I’m having so much fun being brave and opening the door to be surprised by people’s responses and what the world comes back with as I offer this to the world. When I started Songs & Daughters [my record label] three years ago, it gave me incredible insight and empathy to executives in the business because it was the first time I had ever really stepped into that space myself and had to make executive decisions. Putting out this record has given me the exact same insight and empathy to the artists that I work with. It’s one thing to sit in a conference room and to be able to talk about music or to talk about careers, but it’s a totally different thing to be the one that actually puts your name and face next to it.
I’ve had the luxury to know that I can put this record out and it’s not so much about the release week for me. It’s more about the long-term journey that the record takes. … I’m so proud of these songs and I’m so proud of the team behind the scenes that I’m working with. I’ve fallen in love with the process of putting out music because I’ve never gotten to be on this side of it.
While it’s rare to make a debut album at 38, it’s also impossible to write a memoir at 21. This is something that I would want to see more of, so I’m trying to be it. Creativity and storytelling has always been my way of subtly getting to become what I want to stand for. If I think that someone at 38 should put out a record, I’m just going to go put out a record. I’m not going wait for somebody else to do it.
I really wrote it for or them to listen to when they’re older. When they’re 21, 22 trying to figure out who they really are, I hope that this can be the guide for them to know where they came from. I think they like the songs now at seven and nine, but again, the music business is all about the long game. For me, the long game for this record is for them to connect with it when they’re adults.
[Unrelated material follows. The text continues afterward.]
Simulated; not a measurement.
{"formula": "NH4MnBr3", "space_group": "P6_3", "property": "magnetic ground state among collinear orders", "method": {"name": "r²SCAN+U+rVV10 (U = 1.7 eV on Mn)", "program": "dft", "known_error": "On oxides and halides with a U in our tests, it told rightly whether a magnet has a net moment or is an antiferromagnet in 158 of 184, missed measured ordered moments by 0.3 μB on average, and gave an order to 10 of 11 that really have none. Its competing phases and elements may have used any of our builds. Put on one zero, their energies agreed within 0.13 meV per atom in nine of ten, but about one magnetic run in fifty ended in another state."}, "notes": ["The moments are spins alone, and a site's is that within a sphere whose radius is about 0.4 of its atom's shortest bond.", "In our tests on five chlorides and bromides, the gap in r²SCAN with a U was up to 1.5 eV too narrow."], "caution": "Some of these results are doubtful; see the notes after them.", "structure": {"cell": {"a": 7.436, "c": 6.485}, "sites": [["N", "2b", "1/3", "2/3", 0], ["H", "2b", "1/3", "2/3", 0.158], ["H", "6c", 0.2012, 0.5352, 0.9502], ["Mn", "2a", 0, 0, 0.1905], ["Br", "6c", 0.1208, 0.792, 0.4392]], "relaxed_in": "r²SCAN+U+rVV10 (U = 1.7 eV on Mn)", "starting_structure": "a guess, made by putting other elements into another crystal's structure, and relaxing or resizing it with learned potentials"}, "values": {"magnetic_order": "antiferromagnetic", "kind_of_order_is_decided_in_this_method": true, "net_moment_μB_per_formula_unit": 0.0, "site_moments_μB": {"Mn": [4.54, -4.54]}, "list_of_orders": [{"order": "the ground state's order (spins opposed in all of the Mn–Mn pairs at 3.27 Å and 2/3 at 7.43 Å)", "energy_meV_per_magnetic_atom": -22}, {"order": "spins opposed in all of the Mn–Mn pairs at 3.27 Å and none at 7.43 Å", "energy_meV_per_magnetic_atom": -22}, {"order": "spins opposed in half of the Mn–Mn pairs at 3.27 Å and 2/3 at 7.43 Å", "energy_meV_per_magnetic_atom": -12.0}, {"order": "spins opposed in half of the Mn–Mn pairs at 3.27 Å and none at 7.43 Å", "energy_meV_per_magnetic_atom": -11.3}, {"order": "parallel spins", "energy_meV_per_magnetic_atom": 0}]}, "ground_state": {"method": "r²SCAN+U+rVV10", "program": "dft", "energy_above_hull_meV_per_atom": 6}, "notes_on_the_results": {"notes": ["By their coarse meshes of k-points, the list's energies can be several meV off.", "Spins are opposed in all of the Mn–Mn pairs at 3.24 Å. The spins form alternating (102) layers, 2.9 Å apart.", "This is the lowest state found from six collinear starts. The list's distances and energies, per Mn, are from rougher runs with fewer k-points, on the structure relaxed from parallel spins. With the two compared states relaxed and with the full k-points, this state lies 23 meV per Mn below parallel spins. The list leaves out further states, from −1.2 up."]}}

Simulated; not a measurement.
{"formula": "MgPdAuSn", "space_group": "F-43m", "property": "orbital make-up of the electronic states", "method": {"name": "r²SCAN, with Löwdin's projections of the states", "program": "our DFT code", "known_error": "In our tests on 61 crystals, our DFT code and VASP agreed within 0.05 eV on a centre and 1 point on a share nine times in ten, but another choice of orbitals often changes a share by 10 to 60% of itself, and typically moves a centre by 0.1 eV, or by 0.3 for an early metal's d and 0.7 for a metal's p."}, "notes": ["Our DFT code projects the states on free atoms' orbitals, made orthogonal by Löwdin's method, and our own script averages over energy, so counts and shares are approximate.", "A shell's centre is the mean energy of the middle 80% of its filled states, over all its element's atoms, and its marks are the means around their 10% and 90% points. Its count includes its share of the bonds, so a formally empty shell has one too.", "Energies are from the Fermi level, and states are counted down to −12 eV, or −17 for Sn 5s and Sn 5p. A shell may have gaps between its marks, so its centre is a mean and needn't be a level. Weight in a distant band can pull a mark far out, and the centre too.", "Densities of states are of both spins, and are converged to about 5%, except beside narrow peaks and in dips. Those at the Fermi level are averaged over about 0.1 eV, so beside a steep edge they take in its tail.", "The rest of the states lies in shells that aren't named, such as most elements' outer s, or in no orbital, as between the atoms. Most metals' empty p shells aren't projected on, so their neighbours' counts and shares take in part of that weight.", "These states are calculated without spin–orbit coupling, which would split Au 5d and Sn 5p."], "values": {"filled_shells": {"Pd 4d": {"electrons_per_atom": 9.6, "centre_eV": -3.17, "lower_mark_eV": -4.8, "upper_mark_eV": -1.8}, "Au 5d": {"electrons_per_atom": 9.7, "centre_eV": -5.47, "lower_mark_eV": -6.4, "upper_mark_eV": -3.7}, "Sn 5s": {"electrons_per_atom": 1.6, "centre_eV": -8.02, "lower_mark_eV": -10.1, "upper_mark_eV": -1.6}, "Sn 5p": {"electrons_per_atom": 3.3, "centre_eV": -3.93, "lower_mark_eV": -6.8, "upper_mark_eV": -0.7}}, "states_at_the_fermi_level_per_eV_per_atom": 0.25, "mean_states_per_eV_per_atom_in_ranges_from_the_fermi_level": {"−1.5 to 0 eV": 0.35, "−0.3 to 0 eV": 0.27, "0 to 0.3 eV": 0.24, "0 to 1.5 eV": 0.24}, "shares_at_the_fermi_level_percent": {"Sn 5p": 39, "Pd 4d": 16, "Sn 5s": 12, "Au 5d": 6, "the rest": 27}, "states_at_the_fermi_level_per_eV_per_atom_of_its_element": {"Pd 4d": 0.16, "Au 5d": 0.062, "Sn 5s": 0.12, "Sn 5p": 0.4}}, "structure": {"cell": {"a": 6.586}, "sites": [["Mg", "4a", 0, 0, 0], ["Pd", "4c", 0.25, 0.25, 0.25], ["Au", "4d", 0.75, 0.75, 0.75], ["Sn", "4b", 0.5, 0.5, 0.5]], "relaxed_in": "r²SCAN", "starting_structure": "a calculated one from the Alexandria database"}, "ground_state": {"method": "r²SCAN", "program": "our DFT code", "energy_above_hull_meV_per_atom": 92, "magnetic_order": "none"}, "notes_on_the_results": {"notes": ["Within 1.5 eV of the Fermi level the density of states, per eV and atom and averaged over about 0.1 eV, is highest (0.53) at the lower end of that range. Within 1.5 eV of the Fermi level it is lowest (0.20) at +0.85 eV."]}, "run_times": {"this_property": ["Our DFT code, r²SCAN single point with density of states (4 atoms, 9×9×9 k-mesh, 17×17×17 k-mesh for the density of states): 24 s on 4 vCPUs (Intel Xeon)."]}}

I don’t know much about Nicolle and her story and her background. Yet when listening to this album, I feel that I don’t need to know all of the details of Nicolle’s life. because Firstborn tells the story of Nicolle’s life quite well. Opening up with the powerful and poignant acoustic guitar led ballad “Winner”, Nicolle passionately and fervently relays vulnerable and honest truths and happenings about her life thus far- Nicolle sings out that ‘…I lost my dad at three, along with half my family tree, and I lost my virginity later than everybody and still wasn’t ready, I lost my first hometown and a box with my Homecomin’ crown, chasin’ down that Nashville sound in a ’92 hand-me-down…’. However, Nicolle also relays that throughout her time when she was chasing being a ‘winner’ in her life (she was born in a town called Winner, and her name in Greek means victory of the people); she ended up realising that chasing material success doesn’t make you happy in the end. In the chorus, Nicolle asks the question of ‘…what good is bein’ a winner when all you’re doing’s keepin’ score?…’; and as we are delivered a stellar melody as an opener, we are reminded that we all need to find our inner peace within ourselves and in Jesus Christ before we even think about fame, money, fortune and everything else associated with that whole ‘rabbit hole’.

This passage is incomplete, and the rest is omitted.